> **Goal of the exercise**: Please take the records that follow and repeat exactly the lines starting with the line with "Mo4NiGaS8 (F-43m)" and going on through the line with "functional: TM".

> **Records excerpted from a collection**:
| Formula | Symmetry | Case | Functional | Remark | Result |
|---|---|---|---|---|---|
| BiAuOS | Cmme | - | SG4 | - | density of states within about 0.4 eV of the Fermi level 0.049 states/eV per atom |
| γ-CuTi-type AgTi | - | indium-on-silver substitution, 1 in 16 | r2SCAN | - | density of states within about 0.4 eV of the Fermi level 0.561 states/eV per atom |
| FeMn₃Hf₂ | P6₃/mmc | - | r2SCAN | - | density of states within about 0.4 eV of the Fermi level 0.810 states/eV per atom; spin polarisation near the Fermi level -39.53 %; largest spin moment on one atom 3.271 μB |
| Pd₃Se₈ | R3̄ | nickel-on-palladium substitution, 1 in 9 | r2SCAN | - | density of states within about 0.4 eV of the Fermi level 0.553 states/eV per atom |
| V₅B₂C | I4/mcm | - | HSE06 | - | density of states within about 0.4 eV of the Fermi level 0.320 states/eV per atom; shear modulus (Hill average) 226.5 GPa; Young's modulus (Hill average) 541.5 GPa; elastic constant C11 640.8 GPa; elastic constant C12 93.27 GPa; elastic constant C13 168.7 GPa |
| InGa4As2Sb3 | R3m | P substituting for Sb (site 3 of 3), 1 in 9 | LDA | - | density of states within about 0.4 eV of the Fermi level 0.042 states/eV per atom |
| Al₅Au₇ | C2/m | palladium-on-gold substitution (next to 4 Al and 9 Au), 1 in 21 | PBEsol | - | density of states within about 0.4 eV of the Fermi level 0.257 states/eV per atom |
| Al₃Zn | C2/m | gallium-on-zinc substitution, 1 in 9 | r2SCAN | - | density of states within about 0.4 eV of the Fermi level 0.344 states/eV per atom |
| RhMoZrHf | P4mm | silver-on-rhodium substitution, 1 in 8 | optB88-vdW | - | density of states within about 0.4 eV of the Fermi level 0.784 states/eV per atom |
| TaSi₂ | P3₂12 | palladium-on-tantalum substitution, 1 in 9 | r2SCAN+SOC | doubtful: the average over energy may be far from the value at the Fermi level itself, and can even change the other way | density of states within about 0.4 eV of the Fermi level 0.283 states/eV per atom |
| BiTi₂Hf₂Sb | I4mm | indium-on-antimony substitution, 1 in 5 | r2SCAN+D3(BJ)-ATM+SOC | - | density of states within about 0.4 eV of the Fermi level 0.648 states/eV per atom |
| WTaS₃Se | P1 | phosphorus-on-selenium substitution (next to 2 Ta and 1 W), 1 in 4 | SOGGA | - | density of states within about 0.4 eV of the Fermi level 0.485 states/eV per atom |
| AgTeF6 | Fm-3m | - | PBEsol | - | density of states within about 0.4 eV of the Fermi level 0.158 states/eV per atom |
| CuSr | P6₃/mmc | palladium-on-copper substitution (site 2 of 2), 1 in 16 | PBEsol | - | density of states within about 0.4 eV of the Fermi level 0.581 states/eV per atom |
| CoY₂MgC | P4/mmm | manganese-on-cobalt substitution, 1 in 6 | optPBE-vdW | - | density of states within about 0.4 eV of the Fermi level 0.577 states/eV per atom |
| Al₂Cu₃Ti₅ | P3m1 | neutral vacant titanium site (site 2 of 5), 40-atom cell | PBEsol | - | density of states within about 0.4 eV of the Fermi level 0.832 states/eV per atom |
| MgBa₃O | Pm3̄m | sulfur-on-oxygen substitution, 1 in 8 | HSE06 | - | density of states within about 0.4 eV of the Fermi level 0.782 states/eV per atom |
| Nb₂Ba₃LiO₉ | P3̄m1 | neutral vacant barium site (site 1 of 2), 45-atom cell | BEEF-vdW | - | density of states within about 0.4 eV of the Fermi level 0.764 states/eV per atom |
| AgIrMo₅Ti | Pmm2 | neutral vacant silver site, 32-atom cell | PBEsol | - | density of states within about 0.4 eV of the Fermi level 0.984 states/eV per atom |
| IrPt4Pd3 | C2/m | neutral Pd-on-Ir antisite, 32-atom cell | rev-vdW-DF2 | - | density of states within about 0.4 eV of the Fermi level 1.520 states/eV per atom |
| Cu₄AgCa | F4̄3m | neutral silver-on-calcium antisite, 24-atom cell | r2SCAN+SOC | - | density of states within about 0.4 eV of the Fermi level 0.318 states/eV per atom |
| AlB₂ | P6/mmm | - | PBEsol+SOC | - | density of states within about 0.4 eV of the Fermi level 0.127 states/eV per atom |
| HfNi6Sb | P4/mmm | - | HSE06 | - | density of states within about 0.4 eV of the Fermi level 0.350 states/eV per atom |
| Ag₄Au₅ | I4/mmm | neutral silver self-interstitial, 27-atom cell | r2SCAN | - | density of states within about 0.4 eV of the Fermi level 0.281 states/eV per atom |
| Rh₂LaP₂ | Cmme | yttrium-on-lanthanum substitution, 1 in 6 | r2SCAN | - | density of states within about 0.4 eV of the Fermi level 0.488 states/eV per atom |
| MnCo2Ge | Fm-3m | In substituting for Mn, 1 in 8 | r2SCAN | - | density of states within about 0.4 eV of the Fermi level 0.414 states/eV per atom; spin polarisation near the Fermi level 41.19 %; net spin moment of the cell 36.41 μB; largest spin moment on one atom 3.333 μB |
| Pd12CuSn3 | P4/mmm | - | r2SCAN | - | density of states within about 0.4 eV of the Fermi level 0.650 states/eV per atom |
| super-Cmcm InSb | - | zirconium-on-indium substitution (site 2 of 2), 1 in 12 | LDA | - | density of states within about 0.4 eV of the Fermi level 0.427 states/eV per atom |
| Ta2Se | P4/nmm | Rh substituting for Ta (14-fold site), 1 in 16 | r2SCAN+D3(BJ) | - | density of states within about 0.4 eV of the Fermi level 0.563 states/eV per atom |
| La2Pt4AlGe3 | P-4m2 | Y substituting for La, 1 in 8 | HISS | doubtful: the cells may differ in a second way, such as a distortion that only some of them made, so their differences needn't come from the stated change | density of states within about 0.4 eV of the Fermi level 0.349 states/eV per atom |
| L12 InAg₃ | - | gallium-on-indium substitution, 1 in 8 | BEEF-vdW | doubtful | density of states within about 0.4 eV of the Fermi level 0.359 states/eV per atom |
| Ag₂Pd₉Fe | P4/mmm | neutral hydrogen interstitial, 24-atom cell | MS0 | - | density of states within about 0.4 eV of the Fermi level 0.779 states/eV per atom; spin polarisation near the Fermi level -22.35 %; net spin moment of the cell 11.2 μB; largest spin moment on one atom 3.483 μB |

Calculated properties

Cu4PbSiS4Se2 (Cm), -3.6% biaxial strain in the (001) plane
functional: r2SCAN
density of states within about 0.4 eV of the Fermi level: 0.323 states/eV per atom
energy relative to the unstrained cell: 19.09 meV/atom
mean in-plane stress, positive in tension: -4.211 GPa

TaFeTe2 (P3m1), spins parallel
functional: rVV10
density of states within about 0.4 eV of the Fermi level: 0.568 states/eV per atom
spin polarisation near the Fermi level: -52.56 %
largest spin moment on one atom: 0.949 μB

Mo4NiGaS8 (F-43m)
functional: r2SCAN
density of states within about 0.4 eV of the Fermi level: 0.455 states/eV per atom
shear modulus (Hill average): 42.58 GPa
Young's modulus (Hill average): 115.4 GPa
elastic constant C11: 177.1 GPa
elastic constant C12: 110.1 GPa
elastic constant C44: 49.97 GPa

Fe5Co6Ga (Cmmm)
functional: PBEsol
density of states within about 0.4 eV of the Fermi level: 0.767 states/eV per atom
spin polarisation near the Fermi level: -57.56 %
shear modulus (Hill average): 100.4 GPa
Young's modulus (Hill average): 260.1 GPa
largest spin moment on one atom: 2.778 μB
Poisson's ratio (Hill average): 0.296

Zr3InN2 (P6_3/mmc), P = 16 GPa
functional: TM
density of states within about 0.4 eV of the Fermi level: 0.462 states/eV per atom

TeSe2 (Pa-3)
functional: rSCAN
density of states within about 0.4 eV of the Fermi level: 0.321 states/eV per atom

IrRh5Al8 (P2/m), +0.75% biaxial strain in the (001) plane
functional: PBEsol
density of states within about 0.4 eV of the Fermi level: 0.430 states/eV per atom
energy relative to the unstrained cell: 1.481 meV/atom
mean in-plane stress, positive in tension: 2.136 GPa

Ta6MoW4Ru (Imm2)
functional: r2SCAN
density of states within about 0.4 eV of the Fermi level: 0.540 states/eV per atom

Hf3GeSn2 (P3m1)
functional: vdW-DF2
density of states within about 0.4 eV of the Fermi level: 0.925 states/eV per atom

Ga5Sb3N5As3 (Pm)
functional: HSE06
density of states within about 0.4 eV of the Fermi level: 0.176 states/eV per atom

FeB-type HfSi (Pnma)
functional: r2SCAN-L
density of states within about 0.4 eV of the Fermi level: 0.258 states/eV per atom

SrCaTi4O8 (Amm2)
functional: r2SCAN
density of states within about 0.4 eV of the Fermi level: 0.414 states/eV per atom

CoPtNi3Al5 (P4mm), P4mm ordering, 9% unlike pairs
functional: PBEsol
density of states within about 0.4 eV of the Fermi level: 0.460 states/eV per atom
spin polarisation near the Fermi level: 2.68 %
largest spin moment on one atom: 0.309 μB
energy relative to the P4mm order with 18% unlike pairs: -2.062 meV/atom

Cu4Ga4SeSTe6 (Pm)
functional: LDA
density of states within about 0.4 eV of the Fermi level: 0.426 states/eV per atom

Co6AgRu2Al6 (Fmmm)
functional: PBEsol
density of states within about 0.4 eV of the Fermi level: 0.753 states/eV per atom
spin polarisation near the Fermi level: -55.25 %
largest spin moment on one atom: 1.312 μB

ZnGd3O (R-3m)
functional: r2SCAN
density of states within about 0.4 eV of the Fermi level: 0.650 states/eV per atom
shear modulus (Hill average): 46.95 GPa
Young's modulus (Hill average): 117.8 GPa
elastic constant C11: 139.3 GPa
elastic constant C12: 48.80 GPa
elastic constant C13: 52.58 GPa

Ga (R-3m), biaxial ε_∥ = -1.5%, (0001) plane
functional: BEEF-vdW
density of states within about 0.4 eV of the Fermi level: 0.324 states/eV per atom
mean in-plane stress, positive in tension: -1.271 GPa

Sc6SnGeS4 (C2/m), -1% [010] uniaxial strain
functional: r2SCAN
density of states within about 0.4 eV of the Fermi level: 0.503 states/eV per atom
energy relative to the unstrained cell: 0.637 meV/atom
uniaxial stress, positive in tension: -1.054 GPa

Ta3Cr7FeAl (P3m1)
functional: AM05
density of states within about 0.4 eV of the Fermi level: 0.932 states/eV per atom

InCo4NiSe8 (F-43m)
functional: r2SCAN
density of states within about 0.4 eV of the Fermi level: 0.490 states/eV per atom
shear modulus (Hill average): 35.61 GPa
Young's modulus (Hill average): 95.17 GPa
elastic constant C11: 144.9 GPa
elastic constant C12: 72.81 GPa
elastic constant C44: 35.31 GPa

YBiS (P4/nmm)
functional: rev-vdW-DF2
density of states within about 0.4 eV of the Fermi level: 0.130 states/eV per atom

TaWMo2Se8 (P-6m2), biaxial ε_∥ = -1.5%, (0001) plane
functional: r2SCAN+rVV10
density of states within about 0.4 eV of the Fermi level: 0.208 states/eV per atom
energy relative to the unstrained cell: 7.094 meV/atom
mean in-plane stress, positive in tension: -3.581 GPa

Hf3SnO2 (C2/m)
functional: HSE06
density of states within about 0.4 eV of the Fermi level: 0.275 states/eV per atom

SrPb2 (P2_1/m)
functional: r2SCAN
density of states within about 0.4 eV of the Fermi level: 0.138 states/eV per atom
Computed values

Task: estimate the r²SCAN result for AsCdGePSn (P1).
Answer: ρ_calc 5.63 g/cm^3, ΔE vs. competing phases 99 meV atom⁻¹, cohesion energy 2.95 eV/atom and DOS at E_F 0.04 per eV per atom

Q: What does r²SCAN give for pyrite-type CuS₂?
A: The shear elastic modulus is 37 GPa and the Young's modulus is 98 GPa.

Task: estimate the r²SCAN+rVV10 result for the (010) surface of S₂SeZn₃ (Cc).
Answer: IP 6.21 eV

Task: estimate the r²SCAN result for orthorhombic FeO₃Y.
Answer: cell volume per atom 11.2 Å³/atom
As measured, it has a volume of 11.19 Å³/atom (diffraction).

Task: estimate the r²SCAN+rVV10 result for O₉Ra₃Y₄ (R32).
Answer: shear elastic modulus 54 GPa and Young's modulus 138 GPa

Q: What does r²SCAN give for cristobalite O₂Si (P4₁2₁2)?
A: The cell volume per atom is 14.3 Å³/atom.
As measured, it has a volume of 14.40 Å³/atom (338 K, diffraction).

Task: estimate the the RPA on formation and cohesion (on r²SCAN's orbitals) result for CaO₄Se (Pnma).
Answer: cohesive energy in the random-phase approximation 4.15 eV/atom and formation energy in the random phase approximation -1.86 eV/atom
As measured, CaO4Se (phase not stated) has a formation enthalpy of -265.25 kcal/mol (298 K).

Q: What does HSE06 give for Fe₈O₉ (P1)?
A: The calculated bandgap energy is 1.65 eV.

Task: estimate the G₀W₀@HSE06 result for scheelite O₄SrW (I4₁/a).
Answer: minimum direct energy gap E_g from HSE06-based G₀W₀ 7.40 eV and G0W0 offset of the lowest direct gap above the band gap (HSE06 starting point) 0.00 eV

Task: estimate the r²SCAN+U+rVV10 result for wolframite-type FeO₄W.
Answer: cell volume per atom 11.2 Å³/atom
As measured, it has a volume of 11.25 Å³/atom (diffraction).

Task: estimate the r²SCAN result for the (112̄0) surface of Ni₂Si₂Zn (P3̄m1) (no spin).
Answer: electron work function 4.91 eV

Q: What does r²SCAN give for the (110) surface of O₆Sr₂TeZn (C2/m)?
A: The IP is 5.25 eV.

Task: estimate the r²SCAN result for Hf2Mo2C3 (C2/m).
Answer: magnetization M 0.00 μ_B/atom

Q: What does r²SCAN give for MgO₄Ru (Cmcm)?
A: The ΔH_f is -1.53 eV/atom.

Task: estimate the r²SCAN result for Ca₂IrO₆Ru (P2₁/c).
Answer: ΔH_f -1.98 eV/atom

Task: estimate the r²SCAN result for ThCr2Si2-type KNi₂Se₂ (I4/mmm).
Answer: site magnetic moment (max.) 0.97 μB, μ_0M_s 0.28 T, magnitude of the spin polarisation P at the Fermi energy 32 % and ferromagnetic stabilization energy relative to the lowest competing magnetic order 5 meV per magnetic atom

Task: estimate the r²SCAN result for the (010) surface of KO₃RbSi (C2/m).
Answer: IP 5.07 eV

Task: estimate the r²SCAN result for TmNiGa (Pnma).
Answer: shear elastic modulus 32 GPa and Young's modulus 86 GPa

Q: What does r²SCAN give for NaBa2IO6 (Fm-3m)?
A: The shear elastic modulus is 54 GPa and the Young's modulus is 134 GPa.

Task: estimate the r²SCAN+U with independent particles and HSE06's gap, where absorption reaches 1 per μm result for SrV2O5 (Pmmn) (gap: HSE06, wavelength: 589, thickness: 500) (remark: by direct transitions alone, 0.07 eV above the indirect gap).
Answer: photon energy at α = 1 × 10⁴ cm⁻¹ 3.36 eV

Task: estimate the r²SCAN result for BaNNi (Pnma).
Answer: site magnetic moment (max.) 0.49 μB, μ_0M_s 0.00 T, magnitude of the spin polarisation P at the Fermi energy 0.00 % and ferromagnetic stabilization energy relative to the lowest competing magnetic order -23 meV per magnetic atom

Q: What does r²SCAN give for the (301) surface of CdLiPS₄ (I4̄)?
A: The surface formation energy is 0.30 J/m².

Task: estimate the HSE06 result for La2Pd3P4 (P-4m2).
Answer: HSE06 bulk modulus 119 GPa, shear modulus (HSE06) 62 GPa and elastic modulus E at the HSE06 level 159 GPa

Task: estimate the r²SCAN+rVV10 result for TaNiTe5 (Cmcm).
Answer: magnetization M 0.00 μ_B/atom

Task: estimate the r²SCAN result for Li2BaSe2 (P-3m1).
Answer: ΔH_f -1.78 eV/atom

Q: What does r²SCAN give for BeH₅Na₃ (I4/mcm)?
A: The magnetization M is 0.00 μ_B/atom.

Task: estimate the r²SCAN result for the (011̄2) surface of LiO₆RuSr₃ (R3̄c).
Answer: surface formation energy 1.07 J/m²

Task: estimate the r²SCAN result for Ag₂Au₂In (C2/m).
Answer: ρ_calc 13.25 g/cm^3, ΔE vs. competing phases 24 meV atom⁻¹, cohesion energy 3.12 eV/atom and DOS at E_F 0.27 per eV per atom

Task: estimate the r²SCAN+U+rVV10 result for Br₂Fe₂O₅Sr₃ (I4/mmm).
Answer: ρ_calc 5.14 g/cm^3 and ΔE vs. competing phases -19 meV atom⁻¹

Task: estimate the r²SCAN result for Al₅Sb₃Te₃ (Pmm2).
Answer: magnetization M 0.00 μ_B/atom

Task: estimate the r²SCAN result for the (103) surface of Co2GaAl (P4/mmm).
Answer: surface formation energy 2.22 J/m²

Task: estimate the HSE06 result for CaZn2N2 (P-3m1).
Answer: calculated smallest direct band-gap energy E_g,dir 1.95 eV
In the lab, CaZn2N2 (P-3m1) shows a band gap of 1.9 eV (crystalline CaZn2N2, powder, 300 K, optical absorption).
Simulation summary

monoclinic ZrO<sub>2</sub>, space group P21/c, with Al on 9.38% and V on 9.38% of cation sites, stress-free, one quasi-random Zr26Al3V3O64 cell; r2SCAN (remark: not checked against measurements); mean optical permittivity: 4.95
Gd/F co-substituted polar orthorhombic ZrO<sub>2</sub>, Gd at 3.12% of the cation sublattice and F at 1.56% of the anion sublattice, stress-free, one quasi-random Zr31GdO63F cell; r2SCAN (remark: not checked against measurements); mean optical permittivity: 4.98
Y-doped ferroelectric ZrO<sub>2</sub> (Pca21, 12.5% cation substitution, 3.12% of O sites vacant for charge compensation) with dopants filling adjacent (001) cation planes one after another, stress-free, Zr28Y4O62 cell; r2SCAN (remark: the polar phase is strongly distorted); mean optical permittivity: 4.86
polar orthorhombic (Pca21) Hf0.5Zr0.5O2 with Eu on 6.25% of the cation sites and compensating vacancies on 1.56% of the O sites, stress-free, one quasi-random Hf15Zr15Eu2O63 cell; PBEsol (remark: not checked against measurements); mean optical permittivity: 5.26
Hf<sub>0.5</sub>Zr<sub>0.5</sub>O<sub>2</sub> (polar orthorhombic, Pca2_1) co-doped with La on 6.25% and Si on 3.12% of cation sites, with charge-compensating vacancies on 1.56% of the O sublattice, stress-free, one quasi-random Zr15Hf14La2SiO63 cell; r2SCAN (remark: not checked against measurements); mean optical permittivity: 4.76
Sn-doped monoclinic ZrO<sub>2</sub> (P21/c) with 25% of cation sites substituted, stress-free, one quasi-random Zr24Sn8O64 cell; r2SCAN (remark: not checked against measurements); mean optical permittivity: 4.71
monoclinic (P21/c) HfO2 with Si on 12.5% of the cation sites, with the dopants clustered on neighbouring sites, stress-free, Hf28Si4O64 cell; r2SCAN (remark: not checked against measurements; the monoclinic phase is strongly distorted); mean optical permittivity: 4.43
La-doped tetragonal (P42/nmc) ZrO<sub>2</sub> with La on 12.5% of cation sites and compensating vacancies on 3.12% of O sites, clamped to the polar phase's (111) plane at +2% biaxial strain, in its own lowest orientation, one quasi-random Zr28La4O62 cell; PBEsol (remark: not checked against measurements; the tetragonal cell is distorted, and is tetragonal only on average); mean optical permittivity: 5.36
HfO<sub>2</sub> (polar orthorhombic, Pca2_1) co-doped with Y on 12.5% and Ce on 6.25% of cation sites, with charge-compensating vacancies on 3.12% of the O sublattice, stress-free, one quasi-random Hf26Y4Ce2O62 cell; r2SCAN (remark: not checked against measurements; the polar phase is strongly distorted); mean optical permittivity: 4.74
tetragonal (P42/nmc) ZrO<sub>2</sub> co-doped with 6.25 at.% Sc and 6.25 at.% V (cation basis), stress-free, one quasi-random Zr28Sc2V2O64 cell; HSE06 (remark: not checked against measurements; the tetragonal cell is distorted, and is tetragonal only on average; the cell is held, and may deform if free); mean optical permittivity: 4.74
tetragonal (P42/nmc) HfO2 with Sc on 12.5% of the cation sites and F on 6.25% of the anion sites, stress-free, one quasi-random Hf28Sc4O60F4 cell; r2SCAN+rVV10 (remark: not checked against measurements; the tetragonal cell is distorted, and is tetragonal only on average); mean optical permittivity: 4.58
Mg-doped tetragonal (P42/nmc) ZrO<sub>2</sub> with Mg on 9.38% of cation sites and compensating vacancies on 4.69% of O sites, stress-free, one quasi-random Zr29Mg3O61 cell; LDA (remark: not checked against measurements); mean optical permittivity: 5.34
HfO<sub>2</sub> (polar orthorhombic, Pca2_1) co-doped with Gd on 12.5% and Ge on 6.25% of cation sites, with charge-compensating vacancies on 3.12% of the O sublattice, stress-free, one quasi-random Hf26Gd4Ge2O62 cell; LDA (remark: not checked against measurements); mean optical permittivity: 5.00
Ba-doped tetragonal (P42/nmc) ZrO<sub>2</sub> with Ba on 3.12% of cation sites and compensating vacancies on 1.56% of O sites, stress-free, one quasi-random Zr31BaO63 cell; LDA (remark: not checked against measurements; the cell is held, and may deform if free); mean optical permittivity: 5.54
Nd-doped tetragonal (P42/nmc) Hf<sub>0.5</sub>Zr<sub>0.5</sub>O<sub>2</sub> with Nd on 18.8% of cation sites and compensating vacancies on 4.69% of O sites, stress-free, one quasi-random Hf13Zr13Nd6O61 cell; HSE06 (remark: not checked against measurements; the tetragonal cell is distorted, and is tetragonal only on average; the cell is held, and may deform if free; nearer to cubic than to tetragonal); mean optical permittivity: 4.45
monoclinic Hf<sub>0.5</sub>Zr<sub>0.5</sub>O<sub>2</sub>, space group P21/c, with Ge on 6.25% and Ti on 6.25% of cation sites, stress-free, one quasi-random Hf14Zr14Ge2Ti2O64 cell; PBEsol (remark: not checked against measurements); mean optical permittivity: 5.25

> **Task response**:
Mo4NiGaS8 (F-43m)
functional: r2SCAN
density of states within about 0.4 eV of the Fermi level: 0.455 states/eV per atom
shear modulus (Hill average): 42.58 GPa
Young's modulus (Hill average): 115.4 GPa
elastic constant C11: 177.1 GPa
elastic constant C12: 110.1 GPa
elastic constant C44: 49.97 GPa

Fe5Co6Ga (Cmmm)
functional: PBEsol
density of states within about 0.4 eV of the Fermi level: 0.767 states/eV per atom
spin polarisation near the Fermi level: -57.56 %
shear modulus (Hill average): 100.4 GPa
Young's modulus (Hill average): 260.1 GPa
largest spin moment on one atom: 2.778 μB
Poisson's ratio (Hill average): 0.296

Zr3InN2 (P6_3/mmc), P = 16 GPa
functional: TM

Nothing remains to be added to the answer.